A House committee went on record Tuesday against any normalization of U.S. relations with Libya until Tripoli pays all compensation due to families of people killed in the Pan Am Flight 103 bombing.

Families of the 270 victims are still owed $2 million apiece as part of a settlement that Libya made with the United States as the northern African nation sought to shed its pariah status in world relations. The families have already received $8 million each.

Rep.
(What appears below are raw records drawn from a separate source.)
Monoclinic Hg6S2SeTe3 from first principles

Hg6S2SeTe3 was built from Cd6S2SeTe3 (Cm; itself made from CdS by substitution) by replacing Cd by Hg.

LDA: plane-wave DFT (VASP), gave the structure
SevenNet-0: machine-learned potential, relaxed for itself

Computing times, on virtual CPUs of a shared server
Method | k-points | One run
LDA (VASP) | 6×6×3 | not given
TASK (GPAW) | 6×6×3 | 22 min on 8 CPUs
SevenNet-0 | n/a | under 1 s on 1 CPU
One run is the wall time to compute the 12-atom cell from scratch, at fixed geometry with those k-points, plus any analysis of its bands, orbitals and charges, which differs between methods.

The formation energy's elemental references include the S8 molecule.

The crystal is monoclinic (Cm). Its primitive cell in extended XYZ format, in Å:
12
Lattice="1.1406 -4.2239 0 7.2348 4.2195 -0.0132 -2.7087 -0.7314 10.0278" pbc="T T T"
S 1.578 0.426 4.868
S 3.455 0.933 0.99
Se 3.638 -1.284 8.269
Hg -0.636 -0.172 5.932
Hg 4.442 1.199 8.746
Hg 5.313 1.435 2.651
Hg 3.224 -1.396 5.672
Hg 1.424 -1.882 9.691
Hg 1.346 0.363 2.337
Te -0.353 -2.361 7.62
Te 0.482 -2.136 1.485
Te 5.581 -0.759 4.3

Formation energy (eV/atom): LDA gives −0.160, SevenNet-0 gives −0.159
Volume per atom (Å³): LDA gives 29.55, SevenNet-0 gives 32.43
Bulk modulus (GPa): SevenNet-0 gives 36

It has no band gap in LDA.

At 0 K, SevenNet-0 finds no imaginary vibration in a supercell of 24 atoms.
Sc2GaSn3 (I41/amd)

The starting structure is a calculated one, made by putting other elements into a structure from the Materials Project or the Crystallography Open Database and relaxing it with the learned potential PET-OMat.

How was it computed?
We optimised the atoms and lattice with plane-wave r2SCAN in our DFT code, keeping the symmetry. We then ran the hybrid HSE06 (our DFT code) on the result. For comparison we relaxed it with PBEsol (our DFT code) and the machine-learned potential PET-MAD-S 1.6.

Computing times, on virtual CPUs of a shared AMD EPYC server
Method | k-points | One run
r2SCAN (our DFT code) | 8×8×8 | 2.3 min on 1 CPU
r2SCAN (VASP) | 8×8×8 | not given
PBEsol (our DFT code) | 8×8×8 | 80 s on 1 CPU
r2SCAN+D3(BJ) (our DFT code) | 8×8×8 | 68 s on 1 CPU
HSE06 (our DFT code) | 8×8×8 | 2.5 min on 16 CPUs
PET-MAD-S 1.6 | n/a | under 1 s on 1 CPU
One run is the wall time to compute the 12-atom cell from scratch, at fixed geometry with those k-points, plus any analysis of its bands, orbitals and charges, which differs between methods.

HSE06 tends to make a metal's bands too wide and its moments too large, so a GGA is often nearer to measurement. The density of states is a broadened average over interpolated bands, and can be 20% or more from the value at the Fermi level itself.

What does the calculation predict?
Property | r2SCAN | HSE06 | PBEsol | PET-MAD-S 1.6
Formation energy (eV/atom) | −0.490 | n/a | −0.558 | −0.476
Volume per atom (Å³) | 22.09 | n/a | 21.44 | 22.15
Bulk modulus (GPa) | n/a | n/a | 74 | 62
Density of states within 0.4 eV of E_F (states/eV per atom) | 0.45 | 0.38 | 0.48 | n/a
Shear modulus (GPa) | n/a | n/a | 48 | 39
Debye temperature from elasticity (K) | n/a | n/a | 318 | 288
Highest phonon at Γ (cm⁻¹) | n/a | n/a | 247 | 237

It has no band gap in r2SCAN, and the states at the Fermi level are mainly Sc d and Sn p. It has none in HSE06 either.

What is known of its stability?
At 0 K, PBEsol finds no imaginary vibration at the zone centre.

Where are the atoms?
The crystal is tetragonal, I41/amd (No. 141, origin choice 1), with a = 4.155 Å, c = 30.706 Å. Its sites are Sc 8e (0, 0, 0.1733); Ga 4b (0, 0, 1/2); Sn 4a (0, 0, 0), 8e (0, 0, 0.3401).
Trigonal NaMnVF6 from first principles

This crystal was built from KMnVF6 (P312) by replacing K by Na.

Method
r2SCAN: meta-GGA DFT (VASP), gave the structure
HSE06: hybrid DFT (VASP), at the r2SCAN geometry
PBEsol: plane-wave DFT (GPAW), relaxed for itself
MACE-MPA-0: machine-learned potential, relaxed for itself

Computing times, on virtual CPUs of a shared Intel Xeon server
Method | k-points | One run
r2SCAN (VASP) | 5×5×5 | not given
r2SCAN (GPAW) | 5×5×5 | 4.2 min on 8 CPUs
PBEsol (GPAW) | 5×5×5 | 2.5 min on 2 CPUs
HSE06 (VASP) | 3×3×3 | not given
MACE-MPA-0 | n/a | under 1 s on 1 CPU
One run is the wall time to compute the 9-atom cell from scratch, at fixed geometry with those k-points, plus any analysis of its bands, orbitals and charges, which differs between methods.

The formation energy's elemental references include antiferromagnetic fcc Mn. Bulk NaMnVF6 was computed with parallel spins. At its relaxed geometry under PBEsol, one antiparallel start ends within 15 meV per magnetic atom, so the true order is left open.

Structure
Trigonal, P312 (No. 149), with a = 5.398 Å, c = 4.677 Å
F 6l (0.6554, 0.0228, 0.276)
Na 1a (0, 0, 0)
V 1f (2/3, 1/3, 1/2)
Mn 1d (1/3, 2/3, 1/2)

Na has 6 F at 2.32 Å; Mn has 6 F at 2.12 Å; V has 6 F at 1.95 Å.

Properties
Property | r2SCAN | HSE06 | PBEsol | MACE-MPA-0
Band gap (eV) | 1.02 | 3.50 | 0.03 | n/a
Formation energy (eV/atom) | −3.111 | n/a | −2.578 | n/a
Spin moment per atom (μB) | 0.78 | 0.78 | 0.78 | n/a
Volume per atom (Å³) | 13.11 | n/a | 13.44 | 14.73
Bulk modulus (GPa) | n/a | n/a | n/a | 39

In r2SCAN the valence edge is mainly V d and Mn d; the conduction edge is mainly V d. PBEsol+DMFT in the program w2dynamics has no result, as it moved more charge than its fixed density allows.

Stability
At 0 K, MACE-MPA-0 finds no imaginary vibration in a supercell of 72 atoms.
Computed properties of Lu2NiSi3 (P-6m2)

Lu2NiSi3 was built from Nd2NiSi3 (P-6m2) by replacing Nd by Lu.

PBEsol: plane-wave DFT (VASP), gave the structure
PET-OMat-S: machine-learned potential, relaxed for itself

Computing times, on virtual CPUs of a shared server
Method | k-points | One run
PBEsol (VASP) | 12×12×5 | 88 s on 2 CPUs
r2SCAN (VASP) | 12×12×5 | 3.6 min on 4 CPUs
PET-OMat-S | n/a | under 1 s on 1 CPU
One run is the wall time to compute the 6-atom cell from scratch, at fixed geometry with those k-points, plus any analysis of its bands, orbitals and charges, which differs between methods.

The density of states is a broadened average over interpolated bands, and can be 20% or more from the value at the Fermi level itself. The properties listed below are for a state with no moment on Ni.

Property | PBEsol | PET-OMat-S
Formation energy (eV/atom) | −0.695 | −0.652
Volume per atom (Å³) | 16.97 | 17.48
Bulk modulus (GPa) | n/a | 99
Density of states at E_F (states/eV per atom) | 0.69 | n/a

It has no band gap in PBEsol, and the states at the Fermi level are mainly Lu d and Ni d.

At 0 K, PET-OMat-S finds no imaginary vibration in a supercell of 24 atoms.

{"space_group": "P-6m2 (No. 187)", "abc_angstrom": [3.948, 3.948, 7.546], "angles": [90, 90, 120], "sites": [["Si", "1b", 0, 0, 0.5], ["Si", "1c", 0.3333, 0.6667, 0], ["Si", "1d", 0.3333, 0.6667, 0.5], ["Ni", "1a", 0, 0, 0], ["Lu", "2i", 0.6667, 0.3333, 0.2427]]}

John Sweeney, R-N.Y., added language to a 2007 spending bill to prevent the United States from funding any restoration of diplomatic relations with Libya until Libya pays the remaining money.

"This sends a very strong statement that in order to rejoin the international community, you must at a minimum face your past indiscretions if you are a nation that sponsored terrorism," said Sweeney.

Kara Weipz, who lost her brother in the 1988 bombing over Lockerbie, Scotland, called the move by the House Appropriations Committee "extremely important" in order to make Libya fully comply with the terms of its agreement.

In 2002, Libya agreed to pay $2.7 billion compensation, or $10 million for each victim. Libya withheld 20 percent of that sum while it remained on the U.S. list of states sponsoring terrorism. Libya was removed from that list on May 15.

The 45-day public comment period regarding Libya's removal from the list of terrorism sponsors ends June 26.

A large number of Pan Am 103 victims were from New Jersey and New York, prompting lawmakers from the two states to call for full payment. New Jersey lost 38 victims, New York 58. The Senate approved such a resolution earlier this month.

The United States has not had formal diplomatic relations with Libya since 1980. The move announced May 15 was the culmination of a process that began three years ago, when Libya's leader, Moammar Gadhafi, agreed to dismantle his country's weapons of mass destruction programs.